A Dose of Harsh Reality for DREAM Act

A Dose of Harsh Reality for DREAM Act
Chris Thomas, Public News Service - OR
December 20, 2010
Audio (MP3)

Salem, Ore. - Oregon's two U.S. senators voted for the DREAM Act, but that wasn't enough to save it from a Republican filibuster over the weekend. There were 55 yes votes, but 60 were needed to pass the bill that would have allowed young people brought to the U.S. by undocumented immigrant parents to gain citizenship for enrolling in college or enlisting in the military.

Francisco Lopez, executive director of CAUSA, Oregon's immigrant rights coalition, says his group will now ask the state legislature to at least allow in-state tuition for students of immigrant parents living in Oregon.

"If you are an undocumented immigrant, if you want to go to college, you need to pay foreign student tuition - and that's thousands of dollars. If we change that to in-state tuition, they can pay tuition like everyone else."

Ten states now have tuition equality laws. The fate of the DREAM Act has put the future plans of more than 40,000 young Oregonians in limbo. Backers of the bill said it would create productive new taxpayers who have already been raised and educated in America; detractors called it an amnesty bill.

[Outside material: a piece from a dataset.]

[3.92, -0.23, 5.04], [3.91, 4.15, 4.83], [3.87, 8.57, 4.9], [3.9, 12.91, 5.07], [-3.61, 15.12, 6.02], [0.76, 1.96, 5.82], [0.76, 6.36, 5.74], [0.79, 10.73, 6.0], [0.8, 15.09, 6.01], [5.19, 1.95, 5.81], [5.16, 6.36, 5.72], [5.17, 10.72, 5.9], [2.94, 14.22, 7.29], [7.36, 1.06, 7.12], [-1.43, 5.42, 6.99], [-1.46, 9.79, 7.18], [-1.42, 14.2, 7.3], [2.96, 1.06, 7.12], [2.95, 5.41, 6.96], [2.59, 10.75, 8.11], [-2.69, 16.46, 8.15], [1.69, 3.26, 7.88], [1.65, 7.55, 7.91], [1.74, 16.42, 8.18], [6.12, 3.22, 7.97], [6.06, 7.57, 8.01], [-2.66, 12.0, 8.19], [8.24, -0.07, 9.56], [-0.57, 4.2, 9.32], [-0.56, 8.41, 9.44], [-0.44, 12.94, 9.46], [3.88, -0.11, 9.33], [3.95, 4.2, 9.05], [3.86, 8.53, 9.19], [3.84, 12.88, 9.47], [-3.54, 15.26, 10.32], [0.9, 2.24, 10.14], [0.88, 6.14, 10.06], [0.78, 10.5, 10.25], [0.74, 15.23, 10.32], [5.02, 2.15, 10.12], [5.0, 6.33, 10.07], [5.27, 10.64, 10.31]]}, "notes_on_the_results": {"doubts": ["For the Co vacancy, at the interface: in r²SCAN, the cell without the defect is magnetic, which may be an artefact.", "For the Co vacancy, at the interface: the final single point at its lowest form is magnetic, which lowers it by 0.27 eV in r²SCAN, and it wasn't relaxed in that state.", "For the Co vacancy, at the interface: the final single point at its highest point along [100] is magnetic, which lowers it by 0.47 eV in r²SCAN, and it wasn't relaxed in that state.", "For the Co vacancy, at the interface: the final single point at its highest point along [010] is magnetic, which lowers it by 0.37 eV in r²SCAN, and it wasn't relaxed in that state.", "For the Co vacancy, in the perfect crystal: the final single point at its highest point in any direction may be in another electronic state than the one that was relaxed, or differ by its mesh. Its largest force is 0.56 eV/Å."]}, "run_times": ["search for forms and paths on the learned potential PET-OMAT (306 atoms): 13,559 s on 16 vCPUs (AMD EPYC).", "r²SCAN relaxations of forms, paths and saddles in the DFT code, 45 runs (306 atoms): 650 to 5,953 s each on 16 vCPUs (AMD EPYC, Intel Xeon).", "search for forms and paths on the learned potential PET-OMAT, 8 runs (127 to 306 atoms): 3 to 1,088 s each on 8 vCPUs (AMD EPYC).", "r²SCAN relaxations of forms, paths and saddles in the DFT code, 13 runs (306 atoms): 772 to 3,448 s each on 32 vCPUs (AMD EPYC, Intel Xeon).", "r²SCAN single point, with a search for lower electronic states, in the DFT code, 31 runs (127 to 307 atoms): 32 to 1,018 s each on one H200.", "PBEsol stresses of the perfect crystal, for its lattice, in the DFT code (8 atoms): 11 s on 16 vCPUs (AMD EPYC).", "PBEsol single point, with a search for lower electronic states, in the DFT code, 6 runs (128 to 307 atoms): 23 to 73 s each on one H200.", "RPBE stresses of the perfect crystal, for its lattice, in the DFT code (8 atoms): 11 s on 16 vCPUs (AMD EPYC).", "RPBE single point, with a search for lower electronic states, in the DFT code, 7 runs (127 to 307 atoms): 22 to 80 s each on one H200.", "r²SCAN relaxations of forms, paths and saddles in the DFT code, 6 runs (127 atoms): 234 to 643 s each on 8 vCPUs (AMD EPYC).", "r²SCAN single point, with a search for lower electronic states, in the DFT code, 5 runs (127 atoms): 47 to 69 s each on one H100.", "PBEsol single point, with a search for lower electronic states, in the DFT code, 2 runs (127 atoms): 22 s each on one H100.", "RPBE single point, with a search for lower electronic states, in the DFT code (127 atoms): 29 s on one H100."]}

Abel Valladares, an organizer with the Latino workers' organization Pineros y Campesinos Unidos (PCUN) has been advocating for the DREAM Act for five years. He is disappointed that it failed on such a close vote, but says the issue has energized young Latinos.

"What I'm seeing in the community, especially in young leaders - they want to keep fighting, they want to keep building more momentum, to build these safe communities and environment in their life. And they're not giving up, I'm telling you."

The DREAM Act had passed in the House, where the votes from Oregon's representatives were split. Earl Blumenauer (D- 3rd District) and Peter DeFazio (D-4th District) voted for the bill, Kurt Schrader (D-5th District) and Greg Walden (R-2nd District) voted against it, and David Wu (D-1st District) did not vote.